◆ **Work item**:
Which four index types does the MySQL index article list directly after the words "various index types such as"?

MySQL Index Fundamentals: Types, Structures, and Design Principles
This article introduces MySQL index basics, covering index concepts, advantages and disadvantages, various index types such as B‑Tree, B+Tree, hash, and full‑text, their storage structures, creation syntax, left‑most prefix and covering indexes, and practical design guidelines for effective indexing.
1. Getting Started with MySQL Indexes
MySQL defines an index as an ordered data structure that helps the server retrieve rows efficiently. The index stores key values and pointers to the physical location of the corresponding rows, allowing fast lookup using tree‑based search algorithms.
The left side shows a table with two columns and seven rows; the right side shows a binary search tree that maps the indexed column (Col 2) to the physical address of each row. Because indexes are usually stored on disk, they are kept in separate index files to improve query performance.
1.1 Overview of Indexes
Indexes act like a book's table of contents, providing an ordered structure that points to data rows, enabling high‑speed retrieval.

◆ **Data for review**:
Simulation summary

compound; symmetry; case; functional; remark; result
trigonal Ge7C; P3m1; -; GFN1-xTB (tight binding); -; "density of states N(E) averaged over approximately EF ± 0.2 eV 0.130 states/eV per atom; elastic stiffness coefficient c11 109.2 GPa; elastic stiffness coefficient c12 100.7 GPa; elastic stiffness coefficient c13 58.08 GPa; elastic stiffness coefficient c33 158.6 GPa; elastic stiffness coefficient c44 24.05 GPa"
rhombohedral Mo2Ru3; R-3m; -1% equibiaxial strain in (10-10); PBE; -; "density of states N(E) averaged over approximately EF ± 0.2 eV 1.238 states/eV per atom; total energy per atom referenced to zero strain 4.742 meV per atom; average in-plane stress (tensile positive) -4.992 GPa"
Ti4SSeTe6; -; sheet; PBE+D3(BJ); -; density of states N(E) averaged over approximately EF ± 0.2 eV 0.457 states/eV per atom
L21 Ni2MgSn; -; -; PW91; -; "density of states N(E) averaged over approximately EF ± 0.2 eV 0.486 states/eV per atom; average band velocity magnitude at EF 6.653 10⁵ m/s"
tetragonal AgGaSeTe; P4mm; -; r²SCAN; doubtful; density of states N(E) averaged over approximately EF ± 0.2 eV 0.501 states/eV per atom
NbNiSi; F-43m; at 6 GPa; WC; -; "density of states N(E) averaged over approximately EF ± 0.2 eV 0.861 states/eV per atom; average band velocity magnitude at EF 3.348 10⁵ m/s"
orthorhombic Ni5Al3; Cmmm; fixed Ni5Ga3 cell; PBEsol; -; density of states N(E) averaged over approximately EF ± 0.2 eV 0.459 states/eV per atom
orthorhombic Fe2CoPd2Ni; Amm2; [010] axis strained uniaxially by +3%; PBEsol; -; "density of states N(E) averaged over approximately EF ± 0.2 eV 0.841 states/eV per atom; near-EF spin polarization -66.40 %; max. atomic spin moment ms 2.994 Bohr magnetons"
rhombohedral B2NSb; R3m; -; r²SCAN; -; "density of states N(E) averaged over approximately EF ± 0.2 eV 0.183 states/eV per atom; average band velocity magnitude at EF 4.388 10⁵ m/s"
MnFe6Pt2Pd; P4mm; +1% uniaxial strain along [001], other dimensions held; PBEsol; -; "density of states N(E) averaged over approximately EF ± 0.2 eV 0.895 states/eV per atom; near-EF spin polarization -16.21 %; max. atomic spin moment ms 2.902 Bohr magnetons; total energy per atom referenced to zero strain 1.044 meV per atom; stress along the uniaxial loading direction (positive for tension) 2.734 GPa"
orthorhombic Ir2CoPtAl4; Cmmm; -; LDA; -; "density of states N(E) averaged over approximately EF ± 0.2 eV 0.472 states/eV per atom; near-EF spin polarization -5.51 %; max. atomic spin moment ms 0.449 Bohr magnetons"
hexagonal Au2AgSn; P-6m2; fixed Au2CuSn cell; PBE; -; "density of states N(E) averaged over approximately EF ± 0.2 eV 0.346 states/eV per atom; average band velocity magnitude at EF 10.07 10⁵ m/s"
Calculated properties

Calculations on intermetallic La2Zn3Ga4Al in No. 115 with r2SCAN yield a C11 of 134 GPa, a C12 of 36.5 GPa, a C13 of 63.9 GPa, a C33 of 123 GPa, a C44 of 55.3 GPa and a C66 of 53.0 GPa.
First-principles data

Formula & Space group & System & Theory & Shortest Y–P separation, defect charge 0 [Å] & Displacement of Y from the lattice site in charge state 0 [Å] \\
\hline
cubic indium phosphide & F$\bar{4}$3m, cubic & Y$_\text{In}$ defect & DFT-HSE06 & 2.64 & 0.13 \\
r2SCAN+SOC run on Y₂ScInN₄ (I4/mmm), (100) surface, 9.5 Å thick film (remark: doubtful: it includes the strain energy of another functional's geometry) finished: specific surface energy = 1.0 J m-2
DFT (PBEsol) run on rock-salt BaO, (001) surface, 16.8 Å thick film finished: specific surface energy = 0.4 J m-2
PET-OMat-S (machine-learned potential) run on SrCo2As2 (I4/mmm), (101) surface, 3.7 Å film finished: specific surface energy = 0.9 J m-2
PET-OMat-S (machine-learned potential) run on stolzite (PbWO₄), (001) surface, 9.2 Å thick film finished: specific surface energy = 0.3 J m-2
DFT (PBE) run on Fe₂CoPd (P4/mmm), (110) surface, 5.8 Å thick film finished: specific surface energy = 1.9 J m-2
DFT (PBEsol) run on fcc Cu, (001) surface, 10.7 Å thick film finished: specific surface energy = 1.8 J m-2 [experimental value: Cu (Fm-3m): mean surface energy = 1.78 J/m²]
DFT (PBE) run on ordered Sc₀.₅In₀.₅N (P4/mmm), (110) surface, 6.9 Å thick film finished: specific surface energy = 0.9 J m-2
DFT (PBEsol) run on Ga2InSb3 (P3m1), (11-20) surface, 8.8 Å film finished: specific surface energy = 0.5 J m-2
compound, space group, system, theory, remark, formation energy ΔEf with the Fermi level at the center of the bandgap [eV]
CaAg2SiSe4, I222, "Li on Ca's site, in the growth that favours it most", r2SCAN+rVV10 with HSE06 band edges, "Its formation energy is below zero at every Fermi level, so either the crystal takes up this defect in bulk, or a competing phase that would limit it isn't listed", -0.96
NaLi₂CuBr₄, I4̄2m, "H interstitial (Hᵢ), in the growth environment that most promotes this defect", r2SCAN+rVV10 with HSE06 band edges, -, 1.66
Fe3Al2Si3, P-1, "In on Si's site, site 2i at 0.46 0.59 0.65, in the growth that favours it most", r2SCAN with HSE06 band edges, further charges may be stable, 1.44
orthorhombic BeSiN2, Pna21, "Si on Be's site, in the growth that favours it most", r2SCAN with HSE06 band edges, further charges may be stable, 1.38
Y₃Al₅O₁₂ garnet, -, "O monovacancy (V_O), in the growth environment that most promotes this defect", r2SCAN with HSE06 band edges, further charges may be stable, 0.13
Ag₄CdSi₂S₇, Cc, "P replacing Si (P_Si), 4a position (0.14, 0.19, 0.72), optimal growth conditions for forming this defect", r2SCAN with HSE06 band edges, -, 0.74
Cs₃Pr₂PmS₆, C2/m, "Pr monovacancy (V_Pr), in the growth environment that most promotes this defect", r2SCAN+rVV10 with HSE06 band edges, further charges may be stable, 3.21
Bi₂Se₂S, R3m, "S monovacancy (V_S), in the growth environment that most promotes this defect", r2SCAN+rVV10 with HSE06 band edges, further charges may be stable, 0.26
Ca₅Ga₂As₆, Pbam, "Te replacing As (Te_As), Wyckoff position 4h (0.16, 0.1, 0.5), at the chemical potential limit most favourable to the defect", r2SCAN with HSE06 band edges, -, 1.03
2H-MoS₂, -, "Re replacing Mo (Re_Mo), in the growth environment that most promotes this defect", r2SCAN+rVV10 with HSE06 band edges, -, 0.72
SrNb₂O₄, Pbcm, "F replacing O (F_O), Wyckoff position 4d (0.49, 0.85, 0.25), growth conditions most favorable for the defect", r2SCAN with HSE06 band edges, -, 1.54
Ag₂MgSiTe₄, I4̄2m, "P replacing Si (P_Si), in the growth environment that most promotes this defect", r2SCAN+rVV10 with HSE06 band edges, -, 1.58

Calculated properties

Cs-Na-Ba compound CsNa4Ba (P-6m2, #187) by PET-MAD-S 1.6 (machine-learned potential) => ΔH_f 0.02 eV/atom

◆ **Answer space**:
B‑Tree, B+Tree, hash, and full‑text.